_Activity_. Send back exactly the lines from the opening line of the records below through the one with "optical absorption) |".

[Exercise material — start]

Calculated properties

| Compound | Symmetry | Case | Functional | Result | expt. |
|---|---|---|---|---|---|
| tetragonal zinc gallium selenide (ZnGa₂Se₄) | P4̄2m | - | r2SCAN50 | calculated minimum direct band gap 4.737 eV | ZnGa2Se4 (defective stannite, I-42m): band gap 2.44 eV (single crystal, 0 K, temperature-dependent optical absorption) |
| monoclinic Li₂PbGeS₃Se | Cm | (010) plane strained biaxially by -2% | DFT-PBEsol | calculated minimum direct band gap 2.096 eV | - |
| trigonal Cd₃SSe₂ | P3m1 | - | M06-2X | calculated minimum direct band gap 3.997 eV | - |
| tetragonal LiYS₂ | I4₁/amd | - | TASK | calculated minimum direct band gap 3.171 eV | - |
| ceria (CeO2) | Fm-3m | -4.5% biaxial strain in the (110) plane | mTASK | calculated minimum direct band gap 2.699 eV | unstrained CeO2 (cubic fluorite, Fm-3m): smallest direct gap 3.27 eV (powder, UV-vis absorption) |
| rhombohedral In₅P₃Sb₂ | R3m | - | HISS | calculated minimum direct band gap 0.308 eV; hole eff. mass (directional harmonic avg.) 0.126 mₑ | - |
| CaMgBiBr | R-3m | on the lattice of CaMgBiI | HISS+SOC | calculated minimum direct band gap 1.621 eV | - |
| LuZnPO | R-3m | -0.8% uniaxial strain along [1-100] | r2SCAN0 | calculated minimum direct band gap 2.590 eV | - |
| Ga2AlPAs2 | P3m1 | +0.75% biaxial strain in the (0001) plane | hybrid DFT (HSE06) | calculated minimum direct band gap 1.937 eV | - |
| trigonal Al₄P₃Sb | P3m1 | - | DFT-PBEsol | calculated minimum direct band gap 0.378 eV | - |
| BeHg2Zn2Se5 | I-4m2 | -1.2% uniaxial strain along [100] | N12-SX | calculated minimum direct band gap 1.344 eV | - |
| tetragonal rubidium hexabromostannate (Rb₂SnBr₆) | I4/m | - | evGW0@r2SCAN | calculated minimum direct band gap 3.897 eV | - |
| tetragonal Cd₂PAt | I4̄2d | - | N12-SX | calculated minimum direct band gap 1.586 eV | - |
| K2CdSnS4 | I-42m | - | PBEsol+D3(BJ) | calculated minimum direct band gap 2.155 eV | - |
| orthorhombic strontium yttrium oxide (SrY₂O₄) | Cmcm | cell parameters taken from SrSc₂O₄ | DFT-PBEsol | calculated minimum direct band gap 2.898 eV | unstrained SrY2O4 (Pnma): band gap 6.1 eV (vacuum-ultraviolet reflectance) |
| trigonal Mg₃ZnO₄ | P3m1 | (0001) plane strained biaxially by +0.75% | PBE0 | calculated minimum direct band gap 4.537 eV | - |
| rhombohedral PbZn₃Se₃Te | R3m | cell parameters taken from CdZn₃Se₃Te | hybrid DFT (HSE06) | calculated minimum direct band gap 1.859 eV | - |
| monoclinic Zn₂Ge₂P₃Sb | C2 | -2.4% uniaxial strain parallel to [010] | GLLB-SC | calculated minimum direct band gap 1.194 eV | - |
| rock-salt calcium oxide | Fm3̄m | biaxially strained by -3% in the (111) plane, cell otherwise fixed | hybrid DFT (HSE06) | calculated minimum direct band gap 5.595 eV | unstrained CaO (NaCl type, Fm-3m): smallest direct gap 6.88 eV (single crystal, 2 K, direct gap at X point) |
| tetragonal scandium tantalate (ScTaO₄) | I4̄m2 | uniaxially strained by -2.25% along [001], zero transverse strain | hybrid DFT (HSE06) | calculated minimum direct band gap 3.998 eV | - |
| MgZn4SeTe4 | R3m | at 4 GPa | DD-RSH-CAM | calculated minimum direct band gap 2.230 eV | - |
| cubic K₃OBr | Pm3̄m | - | GLLB-SC | calculated minimum direct band gap 4.386 eV | - |
| CaOF | C2/m | - | DFT-PBEsol | calculated minimum direct band gap 3.933 eV | - |
| rhombohedral Mg₂Hg₂ZnS₅ | R3m | - | LAK | calculated minimum direct band gap 1.154 eV | - |
| monoclinic ZrTi₂O₆ | Cm | P = 7.5 GPa | hybrid DFT (HSE06) | calculated minimum direct band gap 4.804 eV | - |
| cubic NaLi₂P | Fm3̄m | - | HSE12 | calculated minimum direct band gap 3.530 eV | - |
| trigonal InAl₄BP₆ | P3m1 | - | HSEsol+SOC | calculated minimum direct band gap 0.968 eV | - |
| monoclinic Na₂H₂SSe | Pm | - | hybrid DFT (HSE06) | calculated minimum direct band gap 3.974 eV | - |
| Zn2HfO4 | Cmmm | - | PBE0 | calculated minimum direct band gap 4.777 eV; G_VRH 61.69 GPa; polycrystalline Young's modulus (Hill) 165.3 GPa; Poisson's ratio from the Hill-averaged bulk and shear moduli 0.340; longitudinal acoustic velocity (polycrystalline average) 5.856 km s⁻¹; isotropic aggregate V_S 2.885 km s⁻¹ | - |
| orthorhombic BaScAgS₂Se | Cmcm | P = 1 GPa | DD-PBE0 | calculated minimum direct band gap 2.110 eV | - |
| monoclinic BaGeAs₂O₈ | C2/m | - | GW (G0W0@HSE06) | calculated minimum direct band gap 6.560 eV | - |
| Ca2NI | P63/mmc | at 0.5 GPa | hybrid DFT (HSE06) | calculated minimum direct band gap 3.509 eV | - |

[Exercise material — finish]

_Response below_.
Calculated properties

| Compound | Symmetry | Case | Functional | Result | expt. |
|---|---|---|---|---|---|
| tetragonal zinc gallium selenide (ZnGa₂Se₄) | P4̄2m | - | r2SCAN50 | calculated minimum direct band gap 4.737 eV | ZnGa2Se4 (defective stannite, I-42m): band gap 2.44 eV (single crystal, 0 K, temperature-dependent optical absorption) |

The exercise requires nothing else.